Limitations & Future Work

  • Validated only on the FLAME 3DMM; generalization to other morphable models remains unexplored.
  • At inference, only the 3DMM mesh is output; Gaussians are used solely during training — the possibility of directly outputting a rigged Gaussian avatar has not been explored.
  • Training requires paired same-identity video frames (source-target pairs), imposing relatively high data requirements.
  • The illumination model is limited to Lambertian + SH and cannot model complex lighting effects such as specular reflections.
  • vs. DECA/EMOCA: Traditional self-supervised methods based on differentiable mesh rendering; SHeaP significantly improves supervision signal quality via 2DGS rendering.
  • vs. SMIRK: SMIRK similarly pursues expression accuracy but uses a neural renderer conditioned on mesh rendering for photometric loss; SHeaP's 2DGS approach is more direct and achieves better results.
  • vs. GaussianAvatars: GaussianAvatars assumes 3DMM tracking is already given and optimizes Gaussians only; SHeaP simultaneously predicts 3DMM parameters and Gaussians, posing a more challenging problem.
  • vs. TokenFace: TokenFace relies on 3D supervised data; SHeaP achieves comparable performance using only 2D training data.
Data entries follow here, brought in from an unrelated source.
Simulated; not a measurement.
{"material": "amorphous Fe₅₆Co₂₇B₁₇", "nominal_atomic_percent": {"B": 17.0, "Co": 27.0, "Fe": 56.0}, "how_its_cells_were_made": "The learned potential PET-OMat-S 1.0 cooled 4 melts of about 100 atoms (starting temperature 2700 to 3000 K) at 74 to 81 K/ps, with its pressure corrected to DFT's, to 45% of their starting temperature, and then to 300 K in a few ps. VASP, in r²SCAN at one k-point, with collinear spin from a ferromagnetic start, then relaxed each glass's atoms and volume at 0 K. So fast a quench leaves more disorder than a real glass has, and the composition may really crystallise or unmix.", "cell": "Number 2 of 4. One cell's values scatter about the glass's.", "atoms_in_the_cell": {"B": 17, "Co": 27, "Fe": 56}, "structure": {"method": "A learned potential's quench, relaxed in r²SCAN by VASP.", "cubic_cell_side_angstrom": 10.198, "positions_angstrom": {"B": [[7.19, 9.66, 7.93], [5.63, 4.23, 5.84], [3.66, 8.75, 9.64], [7.42, 0.87, 1.72], [9.14, 6.28, 9.26], [10.01, 2.32, 8.0], [8.15, 9.26, 4.22], [3.62, 0.64, 1.64], [7.67, 6.39, 5.36], [2.01, 8.87, 8.81], [3.52, 6.16, 6.8], [0.89, 7.88, 1.43], [6.27, 6.95, 7.96], [1.92, 9.91, 7.32], [6.91, 8.09, 0.56], [1.72, 3.1, 6.06], [7.18, 4.32, 1.89]], "Co": [[6.88, 6.49, 2.02], [8.21, 2.99, 8.69], [4.55, 2.45, 1.0], [8.45, 4.81, 0.27], [2.23, 7.7, 6.97], [4.31, 7.19, 8.47], [8.33, 2.63, 1.24], [0.84, 1.28, 6.6], [0.68, 7.06, 8.71], [8.61, 1.01, 3.47], [3.94, 8.14, 5.28], [2.27, 9.46, 0.8], [9.31, 6.33, 7.03], [4.73, 6.66, 3.35], [6.35, 6.42, 9.88], [5.59, 0.11, 1.29], [8.64, 7.31, 3.68], [7.68, 4.38, 6.14], [2.94, 2.03, 4.87], [6.43, 0.32, 3.63], [3.98, 0.64, 9.62], [6.42, 2.55, 2.61], [6.27, 3.92, 10.08], [4.47, 1.47, 3.28], [5.91, 8.53, 6.85], [6.42, 7.98, 4.41], [2.0, 0.53, 2.94]], "Fe": [[4.26, 5.38, 0.06], [2.46, 8.01, 2.96], [8.0, 9.84, 0.11], [1.36, 5.44, 6.57], [4.44, 9.26, 3.15], [7.21, 0.13, 5.81], [8.93, 5.19, 2.5], [2.43, 7.14, 0.14], [5.65, 0.81, 7.65], [6.55, 1.56, 9.81], [2.13, 9.75, 5.17], [9.96, 0.75, 1.39], [0.11, 9.11, 3.0], [3.56, 4.03, 6.46], [1.12, 0.74, 8.96], [4.72, 0.17, 5.43], [0.68, 7.68, 5.09], [0.51, 5.69, 0.56], [6.17, 3.02, 7.52], [0.0, 2.7, 10.05], [8.62, 3.31, 3.99], [2.75, 2.94, 2.59], [8.09, 7.95, 8.69], [0.47, 3.55, 2.12], [2.82, 5.44, 2.29], [8.29, 8.22, 6.16], [4.72, 7.69, 1.15], [10.0, 3.67, 6.35], [5.11, 4.56, 2.04], [1.45, 4.26, 4.29], [1.78, 3.09, 8.2], [2.25, 4.07, 0.31], [5.51, 6.31, 5.92], [7.6, 5.26, 8.26], [8.88, 0.5, 8.19], [5.74, 9.0, 9.33], [9.51, 5.5, 4.86], [8.51, 1.98, 6.21], [6.09, 2.34, 5.1], [2.85, 6.14, 4.76], [0.58, 1.95, 4.27], [4.32, 4.08, 4.21], [0.12, 8.98, 9.99], [2.1, 1.7, 0.63], [7.43, 8.93, 2.3], [0.0, 4.6, 8.6], [5.18, 5.09, 7.9], [0.14, 8.9, 7.31], [3.29, 1.48, 7.1], [6.74, 5.07, 3.99], [8.96, 7.37, 1.01], [2.6, 5.4, 8.54], [3.82, 9.34, 7.59], [4.13, 3.06, 8.98], [9.73, 10.1, 5.26], [0.71, 6.43, 2.89]]}}, "density": {"method": "The volume that VASP's r²SCAN gave after the learned potential's quench.", "known_error": "Against 31 measured amorphous metals it was 3% high on average, and its root-mean-square error in a change was 9%.", "g_per_cm3": 7.68}}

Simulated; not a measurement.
{"formula": "Ca2Pd4AgSb3", "space_group": "P-4m2", "property": "Bader charges", "method": {"name": "r²SCAN, with Bader's analysis of the density", "program": "our DFT code", "known_error": "In our tests on over 100 crystals, our DFT code's and VASP's mean charges of an element differed by 0.01 e in the median, and by about 0.3 e at most, in perchlorates, where our DFT code's match a calculation with all the electrons."}, "notes": ["Sites are numbered by element in the order of the structure's list, and are given only where an element's atoms differ by 0.05 e or more.", "A Bader charge is not an oxidation state: in a salt it's usually smaller, and in an alloy it also counts how the atoms share the space.", "Our own script averages the atoms' charges, and gives any maximum of the density on a bond between two like atoms of a non-metal or metalloid to those atoms.", "Electrons between the atoms, as in an electride, count as an atom's unless the density has a maximum there.", "The values leave out spin–orbit coupling."], "values": {"mean_charges_e": {"Ca": 1.47, "Pd": -0.65, "Ag": -0.1, "Sb": -0.08}, "charges_of_unlike_sites_e": {"Pd1": -0.55, "Pd2": -0.55, "Pd3": -0.75}, "mean_basin_volumes_Å3": {"Ca": 15.0, "Pd": 22.5, "Ag": 20.4, "Sb": 26.0}}, "structure": {"cell": {"a": 4.48, "c": 10.876}, "sites": [["Ca", "2g", 0, 0.5, 0.2492], ["Pd", "1a", 0, 0, 0], ["Pd", "1b", 0.5, 0.5, 0], ["Pd", "2g", 0, 0.5, 0.6339], ["Ag", "1c", 0.5, 0.5, 0.5], ["Sb", "1d", 0, 0, 0.5], ["Sb", "2g", 0, 0.5, 0.8675]], "relaxed_in": "r²SCAN", "starting_structure": "a calculated one from the Alexandria database"}, "ground_state": {"method": "r²SCAN", "program": "our DFT code", "energy_above_hull_meV_per_atom": 43, "magnetic_order": "none"}, "run_times": {"this_property": ["Our DFT code, r²SCAN single point with Bader charges (10 atoms, 384 k-points): 57 s on 4 vCPUs (Intel Xeon)."]}}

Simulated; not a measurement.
{"formula": "TiIr", "space_group": "P4/mmm", "property": "lattice thermal conductivity", "of": {"temperature_K": 300}, "method": {"name": "harmonic phonons by finite displacements in r²SCAN", "program": "Our DFT code for the forces and phonopy 4.13 for the interpolation, with our own scripts for the force constants and sums", "known_error": "In our tests of r²SCAN, 11 of 136 crystals with a measured structure had an imaginary mode, and in 7 crystals whose lowest mode was at 20i to 73i cm⁻¹, VASP's lay within 9 cm⁻¹ of it."}, "notes": ["The electrons are smeared by 0.15 eV, which weakens any anomaly that comes from the Fermi surface.", "In a metal an imaginary mode can depend on the functional: in our test on a compound without moments, one of about 70i cm⁻¹ in r²SCAN was a real 75 in PBEsol.", "The k-points can move a metal's low modes far: in our tests a denser mesh raised one by half in one metal, and made a large imaginary one real in another.", "The values leave out spin–orbit coupling.", "The remaining notes are on the crystal's structure and ground state.", "A real form can lie above another if it is made at high pressure or temperature. DFT can also misrank two forms, as r²SCAN puts rutile above anatase, and hcp Co above bcc."], "caution": "Some of these results are doubtful; see the notes after them.", "values": {"conductivity_W_per_m_K": null}, "structure": {"cell": {"a": 2.925, "c": 3.475}, "sites": [["Ti", "1a", 0, 0, 0], ["Ir", "1d", 0.5, 0.5, 0.5]], "relaxed_in": "r²SCAN", "starting_structure": "a measured one from the Crystallography Open Database"}, "ground_state": {"method": "r²SCAN", "program": "our DFT code", "energy_above_hull_meV_per_atom": 24, "magnetic_order": "none"}, "notes_on_the_results": {"notes": ["No conductivity was calculated, since the Boltzmann equation needs every phonon to be real.", "The imaginary modes weren't calculated again with more k-points, although too few can make one where the bands are steep.", "There are imaginary modes at 2 of the 10 wavevectors that were calculated. The lowest calculated mode is 90i cm⁻¹ at R. It has 85% of its kinetic energy on Ir and 15% on Ti, and moves the atoms mostly along c. Ir moves furthest. So the crystal, as calculated, would distort at 0 K, unless zero-point motion prevents it. Heat can make such a structure stable, which harmonic phonons can't show.", "The remaining notes are on the crystal's structure and ground state.", "The crystal lies 24 meV per atom above another structure of this formula, one from OQMD in space group Cmmm."]}, "run_times": {"this_property": ["Our DFT code, r²SCAN single point (2 atoms, 7,840 k-points): 13 s on 4 vCPUs (AMD EPYC).", "Our DFT code, r²SCAN single point, 16 runs: from 18 s (2 atoms, 7,840 k-points) to 64 s (8 atoms, 1,960 k-points) on 16 vCPUs (AMD EPYC), summing to 9.8 min.", "phonopy, phonon spectrum and thermal properties from given force constants (2 atoms): 2 s on 4 vCPUs (AMD EPYC).", "phonopy, phonon density of states from given force constants (2 atoms): 1 s on 4 vCPUs (AMD EPYC).", "Together these used 2.6 vCPU-hours."]}}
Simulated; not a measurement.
{"formula": "Sr2Mg3In4", "space_group": "Cmce", "property": "electric field gradients and quadrupole couplings", "method": {"name": "r²SCAN", "program": "dft", "known_error": "In our tests on 74 crystals, 83 quadrupole couplings of various elements lay typically 10% from the measured ones, and within 25% four times in five, though small ones can be far off."}, "notes": ["The gradients are for atoms at rest. Vzz is the tensor's principal value of largest size. A coupling is the size of eQVzz/h, for the isotope's tabulated quadrupole moment Q (Stone, IAEA, INDC(NDS)-0833, 2021). A site's number counts its element's sites in the structure's order.", "Spin–orbit coupling is left out, which can move the gradients at and beside In. In our tests it moved some heavy elements' by next to nothing, and Bi's in Bi₂Se₃ by over half."], "caution": "Some of these results are doubtful; see the notes after them.", "values": {"sites": {"Sr": {"Vzz_1e21_V_per_m2": 2.22, "asymmetry": 0.38, "isotope": "87Sr", "quadrupole_coupling_size_MHz": 16.4, "highest_NQR_line_MHz": 2.69}, "Mg1": {"Vzz_1e21_V_per_m2": 0.43, "asymmetry": 0.76, "isotope": "25Mg", "quadrupole_coupling_size_MHz": 2.06, "highest_NQR_line_MHz": 0.566}, "Mg2": {"Vzz_1e21_V_per_m2": 1.23, "asymmetry": 0.4, "isotope": "25Mg", "quadrupole_coupling_size_MHz": 5.92, "highest_NQR_line_MHz": 1.72}, "In1": {"Vzz_1e21_V_per_m2": 6.88, "asymmetry": 0.04, "Vzz_axis": "at 44° to its shortest bond (to Mg)", "isotope": "115In", "quadrupole_coupling_size_MHz": 129, "highest_NQR_line_MHz": 21.4}, "In2": {"Vzz_1e21_V_per_m2": -6.95, "asymmetry": 0.7, "Vzz_axis": "at 35° to its shortest bond (to Mg)", "isotope": "115In", "quadrupole_coupling_size_MHz": 130, "highest_NQR_line_MHz": 20.7}}}, "structure": {"cell": {"a": 6.575, "b": 17.932, "c": 8.496}, "sites": [["Sr", "8f", 0, 0.1008, 0.397], ["Mg", "4a", 0, 0, 0], ["Mg", "8e", 0.25, 0.2651, 0.25], ["In", "8e", 0.25, 0.4322, 0.25], ["In", "8f", 0, 0.1701, 0.008]], "relaxed_in": "r²SCAN", "starting_structure": "a calculated one from the Alexandria database"}, "ground_state": {"method": "r²SCAN", "program": "dft", "energy_above_hull_meV_per_atom": 68, "magnetic_order": "none"}, "notes_on_the_results": {"notes": ["By Löwdin's projections, In1's p orbital along the axis of Vzz holds 0.70 electrons, and the two across it 0.90 each on average; In2's p orbital along the axis of Vzz holds 1.09 electrons, and the two across it 0.88 each on average. These counts move charge from anions to cations, so they compare only between sites with like neighbours, and to about 0.03 electron. In our tests such counts followed large changes of a gradient, but not always those of about 10%.", "At Sr, Mg1 and Mg2, a coarser mesh of k-points may change the gradient by up to a quarter, or by 0.04 × 10²¹ V/m² where it is small."]}, "run_times": {"this_property": ["r²SCAN single point with electric field gradients, 2 runs (18 atoms): 14 s (420 k-points) and 15 s (200 k-points) on 16 vCPUs.", "r²SCAN single point (18 atoms, 200 k-points): 12 s on 16 vCPUs (AMD EPYC).", "Together these used 11 vCPU-minutes."]}}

The application of 2DGS to self-supervised 3D morphable model learning provides a new paradigm for other deformable 3D reconstruction tasks (hands, body). The geometry consistency regularization concept is transferable to any self-supervised pipeline that learns geometry from appearance. The design of using Gaussians as a "high-quality rendering proxy" during training rather than as the final representation deserves attention. Performing densification/pruning in latent space (prototype space) rather than in Gaussian space offers a new approach to dynamic Gaussian count management. The closed-form normal computation of 2DGS makes geometry consistency regularization feasible — this design choice would be problematic with 3DGS, where normal definitions are ambiguous.

Technical Details

  • Training data: VoxCeleb2 video dataset (large-scale in-the-wild face videos).
  • The FLAME model is used as the 3DMM (shape: 300 dimensions, expression: 100 dimensions, pose: 6 dimensions).
  • Each face is initially assigned 2 Gaussians; after densification/pruning, the average converges to approximately 4.
  • Inference speed: approximately 15 ms per image (ViT + 3DMM parameter prediction), meeting real-time application requirements.
  • DINOv2 features provide semantic information that helps distinguish different facial regions (eyes, nose, mouth, hairline), resulting in a more reasonable Gaussian distribution.

Rating

  • Novelty: ⭐⭐⭐⭐⭐ First work to introduce 2DGS into self-supervised 3DMM learning; the graph conv + UV map Gaussian regressor design is novel.
  • Experimental Thoroughness: ⭐⭐⭐⭐ NoW + new Nersemble benchmark + AffectNet + detailed ablations, though comparisons across more 3DMMs are lacking.
  • Writing Quality: ⭐⭐⭐⭐⭐ Clear pipeline, well-motivated components, good coordination of figures and equations.
  • Value: ⭐⭐⭐⭐⭐ Establishes a new state of the art in self-supervised face reconstruction; the 2DGS + 3DMM paradigm has broad potential impact.